How H.R. 4 Would Let Leftist Extremists At The DOJ Control The Entire Nation’s ElectionsHR 1 now HR 4

Why are Democrats in Congress staging a series of show hearings to generate support for H.R. 4, “The John Lewis Voting Rights Advancement Act”? Because, they claim, there is a wave of “voter suppression” going on across the country.

That is nothing more than a political fabrication. Requiring voters to show ID to authenticate their identity, or trying to ensure voter registration rolls are accurate and up-to-date, are not “voter suppression” and don’t prevent any eligible individual from registering and voting.


H.R. 4 isn’t just unnecessary and unjustified. It’s a dangerous bill that would give the partisan bureaucrats of the Voting Section of the Civil Rights Division of the U.S. Justice Department administrative veto powers over states’ changes to election procedures.

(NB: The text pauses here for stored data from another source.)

Relaxed structures: VRu3

In VRu3, every V atom was replaced by Nb, Mo or Ta. Each began in the structure of VRu3, and the atoms and the lattice relaxed within its symmetry.

VRu3 (P63/mmc), relaxed in LDA (VASP):
{"group": "P6_3/mmc", "cell": {"a": 5.355, "c": 4.184}, "sites": [["Ru", "6h", 0.1693, 0.3386, 0.75], ["V", "2c", "1/3", "2/3", 0.25]]}

VRu3 (P63/mmc), relaxed in mBEEF (VASP):
{"group": "P6_3/mmc", "cell": {"a": 5.398, "c": 4.201}, "sites": [["Ru", "6h", 0.1694, 0.3387, 0.75], ["V", "2c", "1/3", "2/3", 0.25]]}

VRu3 (P63/mmc), relaxed in HSE06 (our DFT code):
{"group": "P6_3/mmc", "cell": {"a": 5.413, "c": 4.155}, "sites": [["Ru", "6h", 0.1703, 0.3406, 0.75], ["V", "2c", "1/3", "2/3", 0.25]]}

VRu3 (P63/mmc), relaxed in HSEsol+SOC (our DFT code):
{"group": "P6_3/mmc", "cell": {"a": 5.374, "c": 4.135}, "sites": [["Ru", "6h", 0.1701, 0.3402, 0.75], ["V", "2c", "1/3", "2/3", 0.25]]}

VRu3 (P63/mmc), relaxed in vdW-DF-C09 (SIESTA):
{"group": "P6_3/mmc", "cell": {"a": 5.401, "c": 4.227}, "sites": [["Ru", "6h", 0.1694, 0.3387, 0.75], ["V", "2c", "1/3", "2/3", 0.25]]}

NbRu3 (P63/mmc), relaxed in LDA (VASP):
{"group": "P6_3/mmc", "cell": {"a": 5.493, "c": 4.325}, "sites": [["Nb", "2c", "1/3", "2/3", 0.25], ["Ru", "6h", 0.1648, 0.3297, 0.75]]}

NbRu3 (P63/mmc), relaxed in HSEsol+SOC (our DFT code):
{"group": "P6_3/mmc", "cell": {"a": 5.492, "c": 4.288}, "sites": [["Nb", "2c", "1/3", "2/3", 0.25], ["Ru", "6h", 0.1663, 0.3326, 0.75]]}

MoRu3 (P63/mmc), relaxed in HSEsol+SOC (our DFT code):
{"group": "P6_3/mmc", "cell": {"a": 5.395, "c": 4.269}, "sites": [["Mo", "2c", "1/3", "2/3", 0.25], ["Ru", "6h", 0.1668, 0.3336, 0.75]]}

TaRu3 (P63/mmc), relaxed in LDA (VASP):
{"group": "P6_3/mmc", "cell": {"a": 5.496, "c": 4.311}, "sites": [["Ru", "6h", 0.1659, 0.3318, 0.75], ["Ta", "2c", "1/3", "2/3", 0.25]]}

TaRu3 (P63/mmc), relaxed in mBEEF (VASP):
{"group": "P6_3/mmc", "cell": {"a": 5.514, "c": 4.321}, "sites": [["Ru", "6h", 0.1665, 0.333, 0.75], ["Ta", "2c", "1/3", "2/3", 0.25]]}

TaRu3 (P63/mmc), relaxed in HSEsol+SOC (our DFT code):
{"group": "P6_3/mmc", "cell": {"a": 5.505, "c": 4.284}, "sites": [["Ru", "6h", 0.1667, 0.3334, 0.75], ["Ta", "2c", "1/3", "2/3", 0.25]]}

TaRu3 (P63/mmc), relaxed in vdW-DF-C09 (SIESTA):
{"group": "P6_3/mmc", "cell": {"a": 5.535, "c": 4.35}, "sites": [["Ru", "6h", 0.1662, 0.3323, 0.75], ["Ta", "2c", "1/3", "2/3", 0.25]]}

NbRu3 (P63/mmc), held on the lattice of VRu3, relaxed in r2SCAN (our DFT code):
{"group": "P6_3/mmc", "cell": {"a": 5.421, "c": 4.22}, "sites": [["Nb", "2c", "1/3", "2/3", 0.25], ["Ru", "6h", 0.1659, 0.3317, 0.75]]}

NbRu3 (P63/mmc), held on the lattice of VRu3, relaxed in PBEsol (our DFT code):
{"group": "P6_3/mmc", "cell": {"a": 5.388, "c": 4.212}, "sites": [["Nb", "2c", "1/3", "2/3", 0.25], ["Ru", "6h", 0.1658, 0.3315, 0.75]]}

NbRu3 (P63/mmc), held on the lattice of VRu3, relaxed in LDA (VASP):
{"group": "P6_3/mmc", "cell": {"a": 5.355, "c": 4.184}, "sites": [["Nb", "2c", "1/3", "2/3", 0.25], ["Ru", "6h", 0.1651, 0.3302, 0.75]]}

NbRu3 (P63/mmc), held on the lattice of VRu3, relaxed in r2SCAN+SOC (our DFT code):
{"group": "P6_3/mmc", "cell": {"a": 5.42, "c": 4.223}, "sites": [["Nb", "2c", "1/3", "2/3", 0.25], ["Ru", "6h", 0.1659, 0.3317, 0.75]]}

NbRu3 (P63/mmc), held on the lattice of VRu3, relaxed in HSE06 (our DFT code):
{"group": "P6_3/mmc", "cell": {"a": 5.413, "c": 4.155}, "sites": [["Nb", "2c", "1/3", "2/3", 0.25], ["Ru", "6h", 0.1666, 0.3331, 0.75]]}

NbRu3 (P63/mmc), held on the lattice of VRu3, relaxed in HSEsol+SOC (our DFT code):
{"group": "P6_3/mmc", "cell": {"a": 5.374, "c": 4.134}, "sites": [["Nb", "2c", "1/3", "2/3", 0.25], ["Ru", "6h", 0.1664, 0.3328, 0.75]]}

As Cleta Mitchell noted in The Federalist earlier this month, H.R. 4 is “even more insidious” than its cousin, H.R. 1, precisely because “it would enable the vastly well-funded Democrat ‘voting rights’ apparatus to control American elections.” This control would extend over states’ election integrity measures like voter ID (even if passed by ballot referenda approved by all of the voters of a state).

These left-wing ideologues are hostile to the equal, non-partisan enforcement of federal voting rights laws. They are a threat to each state’s constitutional power to control its own election procedures and have repeatedly exhibited their biased attitudes over the course of decades.

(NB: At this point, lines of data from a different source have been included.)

Relaxed structures: Sc2Rh4Cu2B

In Sc2Rh4Cu2B, every Cu atom was replaced by Zn, Pd, Ag or Au. Each began in the structure of Sc2Rh4Cu2B, and the atoms and the lattice relaxed within its symmetry.

Sc2Rh4Cu2B (I4/mmm), relaxed in PBEsol:
{"group": "I4/mmm", "cell": {"a": 5.671, "c": 7.482}, "sites": [["B", "2a", 0, 0, 0], ["Cu", "4e", 0, 0, 0.2676], ["Rh", "8h", 0.2451, 0.2451, 0.5], ["Sc", "4d", 0, 0.5, 0.25]]}

Sc2Rh4Cu2B (I4/mmm), relaxed in r2SCAN+SOC:
{"group": "I4/mmm", "cell": {"a": 5.715, "c": 7.494}, "sites": [["B", "2a", 0, 0, 0], ["Cu", "4e", 0, 0, 0.2688], ["Rh", "8h", 0.246, 0.246, 0.5], ["Sc", "4d", 0, 0.5, 0.25]]}

Sc2Rh4Zn2B (I4/mmm), relaxed in PBEsol:
{"group": "I4/mmm", "cell": {"a": 5.826, "c": 7.381}, "sites": [["B", "2a", 0, 0, 0], ["Rh", "8h", 0.2487, 0.2487, 0], ["Sc", "4d", 0, 0.5, 0.25], ["Zn", "4e", 0, 0, 0.2871]]}

Sc2Rh4Zn2B (I4/mmm), relaxed in r2SCAN+SOC:
{"group": "I4/mmm", "cell": {"a": 5.879, "c": 7.38}, "sites": [["B", "2a", 0, 0, 0], ["Rh", "8h", 0.2472, 0.2472, 0], ["Sc", "4d", 0, 0.5, 0.25], ["Zn", "4e", 0, 0, 0.2905]]}

Sc2Rh4Pd2B (I4/mmm), relaxed in PBEsol:
{"group": "I4/mmm", "cell": {"a": 5.643, "c": 7.939}, "sites": [["B", "2a", 0, 0, 0], ["Pd", "4e", 0, 0, 0.2608], ["Rh", "8h", 0.2434, 0.2434, 0.5], ["Sc", "4d", 0, 0.5, 0.25]]}

Sc2Rh4Pd2B (I4/mmm), relaxed in r2SCAN+SOC:
{"group": "I4/mmm", "cell": {"a": 5.678, "c": 7.991}, "sites": [["B", "2a", 0, 0, 0], ["Pd", "4e", 0, 0, 0.2608], ["Rh", "8h", 0.244, 0.244, 0.5], ["Sc", "4d", 0, 0.5, 0.25]]}

Sc2Rh4Ag2B (I4/mmm), relaxed in PBEsol:
{"group": "I4/mmm", "cell": {"a": 5.762, "c": 7.884}, "sites": [["Ag", "4e", 0, 0, 0.2702], ["B", "2a", 0, 0, 0], ["Rh", "8h", 0.2493, 0.2493, 0.5], ["Sc", "4d", 0, 0.5, 0.25]]}

Sc2Rh4Ag2B (I4/mmm), relaxed in r2SCAN+SOC:
{"group": "I4/mmm", "cell": {"a": 5.817, "c": 7.899}, "sites": [["Ag", "4e", 0, 0, 0.2725], ["B", "2a", 0, 0, 0], ["Rh", "8h", 0.2489, 0.2489, 0], ["Sc", "4d", 0, 0.5, 0.25]]}

Sc2Rh4Au2B (I4/mmm), relaxed in PBEsol:
{"group": "I4/mmm", "cell": {"a": 5.742, "c": 7.964}, "sites": [["Au", "4e", 0, 0, 0.2664], ["B", "2a", 0, 0, 0], ["Rh", "8h", 0.2474, 0.2474, 0.5], ["Sc", "4d", 0, 0.5, 0.25]]}

Sc2Rh4Au2B (I4/mmm), relaxed in r2SCAN+SOC:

Abusing DOJ Employees for Doing Their Jobs
In 2005, the Section reviewed Georgia’s voter ID law under the now-expired preclearance provision of the VRA, the same provision H.R. 4 wants to reimplement. The IG found that staff attorneys implied a newly hired attorney who was suspected of favoring Georgia’s voter ID law was a Nazi sympathizer, referring to him as “a hand-picked Vichyite.”

When this attorney recommended that the attorney general preclear the ID law, other members of the review group engaged in a series of “hostile” and “snide” actions. These unprofessional actions included dispersing customized coffee mugs mocking the attorney to staff and secretly accessing the attorney’s intranet work folder and mocking his work product with others under the email cover “lookie what I found.”